Print the lines in the listing below that fall between the line with "Bader charge of Ir (with" and the line with "SiO2 with 4.1", those two lines included, exactly as they stand and with nothing else.

** Material provided follows **

At the HSE06 hybrid DFT level, K2PuSnBr8 (space group P2/m, no. 10) shows a calculated band gap E_g of 0.12 eV.
According to r2SCAN meta-GGA, Ti8C3ON4 (space group R-3m, no. 166) has a width of the photon-energy range with hyperbolic dispersion of 0.00 eV and an absorptive part ε_2 of the interband dielectric function averaged from 800 to 2500 nm of 28.
According to r2SCAN meta-GGA, LaNi2Sn (space group Pnma, no. 62) has an average volume of lanthanum atoms by Bader partitioning of 22.6 Å³, an average volume of nickel atoms by Bader partitioning of 16.6 Å³ and an average volume of tin atoms by Bader partitioning of 22.7 Å³.
According to r2SCAN meta-GGA, ZnSiP (space group C2/m, no. 12) has a V_zz(Zn) of 13.8 ×10²¹ V/m², an asymmetry parameter of the electric field gradient at Zn of 0.05, an absolute value of the nuclear quadrupole coupling constant of zinc of 40.6 MHz, a maximum zinc nuclear quadrupole resonance (NQR) frequency of 12.2 MHz, a V_zz(Si) of 1.54 ×10²¹ V/m² and an asymmetry parameter of the electric field gradient at Si of 0.08.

Simulation summary

[mBJ] ScGaAl2N4 (P2/m, monoclinic), at the lattice parameters of ScInAl2N4: calculated band gap = 2.42 eV
[PET-OMAD-S (machine-learned potential)] BaInGeH (P3m1, trigonal): lowest optical phonon at the zone centre (negative if imaginary) = 91.34 cm⁻¹
[DFT (PBEsol)] TaPt (Pmma): lowest optical phonon at the zone centre (negative if imaginary) = 68.03 cm⁻¹
[SOGGA] Pd3WSe5 (R3, rhombohedral): calculated band gap = 0.00 eV
[PET-OMat-S (machine-learned potential)] AuPt (P-6m2, hexagonal) (remark: without LO-TO splitting): highest zone-center phonon frequency = 124 cm-1
[SCAN+rVV10] CsKAuCl (R3m, rhombohedral): calculated band gap = 3.25 eV
[PET-OMat-S (machine-learned potential)] Zr2Cu3Si (R-3m, rhombohedral): lowest optical phonon at the zone centre (negative if imaginary) = 113.6 cm⁻¹
[hybrid DFT (HSE06)] HgZnS2 (P3m1, trigonal): calculated smallest direct gap = 1.252 eV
First-principles data

| crystal | symmetry | measured | method | cell volume per atom [Å^3/atom] |
|---|---|---|---|---|
| orthorhombic PtAsSe | No. 60 | - | HSE06+D3 | 20.5 |
| monoclinic ZrTaS4 | No. 10 | - | rev-vdW-DF2 | 20.6 |
| orthorhombic MgZn2S3 | No. 36 | - | r2SCAN+rVV10 | 20.4 |
| cubic Cu2HfGa | No. 225 | - | r2SCANh | 14.5 |
| trigonal Bi2Mg4O9 | No. 165 | - | DFT (r2SCAN) | 11.5 |
| orthorhombic MoRu3P2 | No. 31 | - | DFT (r2SCAN) | 13.3 |
| monoclinic VFeAs2 | No. 11 | - | DFT (r2SCAN) | 15.2 |
| 2H-LiNbS2 | No. 194 | volume = 15.49 Å³/atom (diffraction) | DFT (r2SCAN) | 15.8 |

crystal & space group & method & result \\
\hline
Nb$_6$SbTa & Pm-3 & r²SCAN & unscreened plasma energy of free electrons 2.13 eV; lowest plasmon 20.59 eV; plasmonic quality −ε1/ε2 at 633 nm 0.15; sunlight absorbed by an opaque piece 34 %; daylight through a 10 nm film 17 %; mean interband ε2 from 800 to 2500 nm 79 \\
N$_6$ScY$_5$ & C2/m & r²SCAN & distance to the next valence band 0.00 eV \\
AgCrS$_3$Sn & Cmcm & r²SCAN & largest spin moment within a sphere 2.75 μB; mean spin splitting in the top 1 eV of filled states 0.037 eV; mean spin splitting in the bottom 1 eV of empty states 0.037 eV; best other order less best altermagnet -0.1 meV per magnetic atom \\
C$_6$TaTi$_5$ & C2/m & r²SCAN & absorption of a small sphere in water (400 to 700 nm) 9.7 μm²/μm³; absorption of a small sphere in water (700 to 1350 nm) 6.8 μm²/μm³ \\
ScNi2B4 & Immm & r²SCAN & nearest neighbours (B–B) 1.76 Å; nearest neighbours (Ni–B) 2.02 Å; nearest neighbours (Sc–B) 2.41 Å \\
FrIO$_6$Pt & P312 & r²SCAN & mean electron effective mass 1.80 electron masses \\
RuScZr & C2/m & r²SCAN & states at the Fermi level per eV per atom of its element (Sc 3d) 0.99; states at the Fermi level per eV per atom of its element (Zr 4d) 1.20; states at the Fermi level per eV per atom of its element (Ru 4d) 0.39 \\
MnO$_4$Sr & P2$_1$/c & r2SCAN+U & effective density of valence states at 300 K 2.1e+20 per cm³; distance to the next valence band of its spin 0.00 eV; distance to the valence top of the other spin 1.41 eV \\
Al$_2$Ge$_2$Ra$_3$ & Immm & r²SCAN & interband ε2 (0.5 eV) 5.0; interband ε2 (0.75 eV) 6.8; interband ε2 (1 eV) 13; interband ε2 (1.25 eV) 12; interband ε2 (1.5 eV) 13; interband ε2 (2 eV) 15 \\
CGa$_2$Zr$_6$ & P2$_1$/c & r²SCAN & electrons per atom (filled shells, C 2p) 3.3; band centre from the Fermi level (filled shells, C 2p) -3.18 eV \\
AuBa$_2$Ge$_3$Pt$_4$ & P-4m2 & r²SCAN & density 11.4 g/cm³ \\
C$_9$H$_{12}$Cl$_2$CuN$_4$ & P-1 & r2SCAN+rVV10 & effective density of valence states at 300 K 4.4e+20 per cm³; distance to the next valence band of its spin 0.00 eV; distance to the valence top of the other spin 0.28 eV \\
Simulation summary

Ir(111), with a quarter layer of O in fcc hollows (2×2), surface Ir atom (bonded to 9 Ir, and to Co of the adsorbate; 1.2 Å below the adsorbate-free surface's top heavy atom; one of 2 alike) beside intact adsorbed CoCp(CO)2, coverage 0.98 per nm²
functional: r²SCAN on r²SCAN+rVV10 geometries
remark: partly dissociated, with a bond stretched by over 18%; at best metastable, as a reacted form is lower; a bond of the surface opens
Bader charge of Ir (ground state): -0.04 e
Bader charge of Ir (with the core hole, counting its charge): -0.20 e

{"formula": "non-crystalline SiO2 with 4.1 surface OH groups per square nanometer", "case": "reaction [CH3O3S]* + Ru(tmm)(CO)3 → [CH3O3S]Ru(tmm)(CO)2* + CO (Ru(tmm)(CO)3 = tricarbonyl(trimethylenemethane)ruthenium) at a full inhibitor layer of methanesulfonic acid (bound by MeSO3H + OH* → CH3SO3* + H2O; 3.4 per nm²), cell footprint 1.45 nm², gas pressure set to 10 Pa", "xc": "transition-state theory on optB88-vdW//r2SCAN+rVV10", "remark": "not checked against measurements; from a constrained structure, not a true saddle; one patch of a glass that a learned potential made; the slab has a lower form; with estimated vibrations", "base-10 logarithm of the per-site net rate in s⁻¹ at 150 °C, assuming no competing reactions": -20.0, "base-10 logarithm of the per-site net rate in s⁻¹ at 250 °C, assuming no competing reactions": -16.5, "base-10 logarithm of the per-site net rate in s⁻¹ at 350 °C, assuming no competing reactions": -14.1}
{"formula": "amorphous Si3N4, surface groups: 4.3 NH2/nm² + 4.3 NH/nm²", "case": "reaction N-H* + MoCl5 → N-MoCl4* + HCl at a full inhibitor layer of butanoic acid (bound by nPrCOOH + NH2* → C4H7O2* + NH3; 4.3 per nm²), cell footprint 1.16 nm², gas pressure set to 10 Pa", "xc": "transition-state theory on rev-vdW-DF2//r2SCAN+rVV10", "remark": "not checked against measurements; from a constrained structure, not a true saddle; its edge-sharing tetrahedra may be unusually reactive; its electronic state is in doubt; one patch of a glass that a learned potential made; the separated products may be too high; the slab has a lower form; with estimated vibrations", "base-10 logarithm of the per-site net rate in s⁻¹ at 250 °C, assuming no competing reactions": -15.4, "base-10 logarithm of the per-site net rate in s⁻¹ at 400 °C, assuming no competing reactions": -12.4, "base-10 logarithm of the per-site net rate in s⁻¹ at 550 °C, assuming no competing reactions": -10.5}
{"formula": "amorphous HfO2 with 6.7 OH per nm²", "case": "reaction [C2H5O]* + HfI4 → I* + [C2H5O]HfI3 at a full inhibitor layer of ethanol (bound by EtOH + OH* → C2H5O* + H2O; 5.9 per nm²), less one molecule per cell,, 1.19 nm² cell, gas at 10 Pa", "xc": "transition-state theory on optB88-vdW//r2SCAN+rVV10", "remark": "not checked against measurements; a lower path may exist; from a constrained structure, not a true saddle; in the adsorbed product the ligand only bridges to the surface; one patch of a glass that a learned potential made; the top may be a constrained point on the way into the layer; with estimated vibrations", "base-10 logarithm of the per-site net rate in s⁻¹ at 150 °C, assuming no competing reactions": 0.6, "base-10 logarithm of the per-site net rate in s⁻¹ at 250 °C, assuming no competing reactions": 0.0, "base-10 logarithm of the per-site net rate in s⁻¹ at 350 °C, assuming no competing reactions": -0.3}
{"formula": "W(110) (clean surface)", "case": "reaction AlMe3 → C3H8Al* + H* (by C-H scission; AlMe3 = trimethylaluminium) at a full inhibitor layer of (dimethylamino)trimethylsilane (bound by SiMe3(NMe2) → SiC5H14N* + ½ H2; 2.0 per nm²), cell footprint 1.48 nm², gas pressure set to 10 Pa", "xc": "transition-state theory on rev-vdW-DF2//r2SCAN+rVV10", "remark": "not checked against measurements; from a constrained structure, not a true saddle; other bonds change too; the top may be a constrained point on the way into the layer; with estimated vibrations", "base-10 logarithm of the per-site net rate in s⁻¹ at 150 °C, assuming no competing reactions": 0.0, "base-10 logarithm of the per-site net rate in s⁻¹ at 250 °C, assuming no competing reactions": 0.0, "base-10 logarithm of the per-site net rate in s⁻¹ at 350 °C, assuming no competing reactions": 0.1}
At the r2SCAN meta-GGA level, Zn₂Ru₅Se₁₀S₂ (Pca2₁) shows a mass per unit volume of 7.24 g cm⁻³, a signed distance to the hull of all other phases (positive above) of 38 meV per atom and a cohesion energy of 4.04 eV/atom.
According to r2SCAN meta-GGA, Hg₃F₇ (C2/m) has a mass per unit volume of 8.21 g cm⁻³, a signed distance to the hull of all other phases (positive above) of 41 meV per atom and a cohesion energy of 2.19 eV/atom.
According to r2SCAN+rVV10, RbTlPbO₂ (C2/m) has a volume of 22 Å3/atom.
At the r2SCAN meta-GGA level, MnTaO₄ (I4₁md) shows a largest atomic magnetic moment of 3.32 Bohr magnetons and a magnetisation μ0M of 0.70 T.
According to r2SCAN meta-GGA, BaRuSbF (P4/mmm) has a volume of 23 Å3/atom.
At the r2SCAN meta-GGA level, MgCo₆P₄ (I4/mmm) shows a shear modulus μ of 113.5 GPa and a Young's modulus E of 287 GPa.
At the r2SCAN+rVV10 level, MoO3 (P-1) shows a mass per unit volume of 4.65 g cm⁻³, a signed distance to the hull of all other phases (positive above) of 39 meV per atom and a cohesion energy of 5.69 eV/atom. When MoO3 (Pnma) is measured, the density is 4.7 g/cm³ (given as relative density). When MoO3 (orthorhombic, Pnma) is measured, the cohesive energy is 2136 kJ/mol (atomization energy at 0 K).
At the PBEsol+DMFT at 600 K with a fixed double counting, paramagnetic level, Sm₂VRh₃Si₄ (C222) (double counting: fixed, kelvin: 600) (remark: 4f levels left out; 4f moments left out) shows a band gap of the paramagnetic state from DMFT of 0.0 eV, a DMFT mass enhancement of 1.7, a Sommerfeld coefficient γ per formula unit from DMFT of 31.6 mJ/(mol K²), a long-time local moment from DMFT of 1.2 Bohr magnetons and an equal-time local moment from DMFT of 2.23 Bohr magnetons.
At the r2SCAN meta-GGA level, SrEuPI (C2/m) shows a volume of 33 Å3/atom.
According to DFT (PBE), KFe₂N₂ (I4/mmm) has a magnetic moment per atom of 0.0 μB/atom.
According to r2SCAN meta-GGA, Ru2SiS4 (Fd-3m) has a K0 of 120 GPa.
At the r2SCAN meta-GGA level, Li₃AlP₂ (Ibam) shows a volume of 16 Å3/atom.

{"formula": "Ba2Sr2SbBiO", "sg": "Cm", "case": "2 + 2 superlattice", "xc": "HSE06", "mean distance from Ba to its nearest neighbour [Å]": 2.860, "mean distance from Sr to its nearest neighbour [Å]": 2.703}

** End of Material provided **

Answer area>
Bader charge of Ir (with the core hole, counting its charge): -0.20 e

{"formula": "non-crystalline SiO2 with 4.1 surface OH groups per square nanometer", "case": "reaction [CH3O3S]* + Ru(tmm)(CO)3 → [CH3O3S]Ru(tmm)(CO)2* + CO (Ru(tmm)(CO)3 = tricarbonyl(trimethylenemethane)ruthenium) at a full inhibitor layer of methanesulfonic acid (bound by MeSO3H + OH* → CH3SO3* + H2O; 3.4 per nm²), cell footprint 1.45 nm², gas pressure set to 10 Pa", "xc": "transition-state theory on optB88-vdW//r2SCAN+rVV10", "remark": "not checked against measurements; from a constrained structure, not a true saddle; one patch of a glass that a learned potential made; the slab has a lower form; with estimated vibrations", "base-10 logarithm of the per-site net rate in s⁻¹ at 150 °C, assuming no competing reactions": -20.0, "base-10 logarithm of the per-site net rate in s⁻¹ at 250 °C, assuming no competing reactions": -16.5, "base-10 logarithm of the per-site net rate in s⁻¹ at 350 °C, assuming no competing reactions": -14.1}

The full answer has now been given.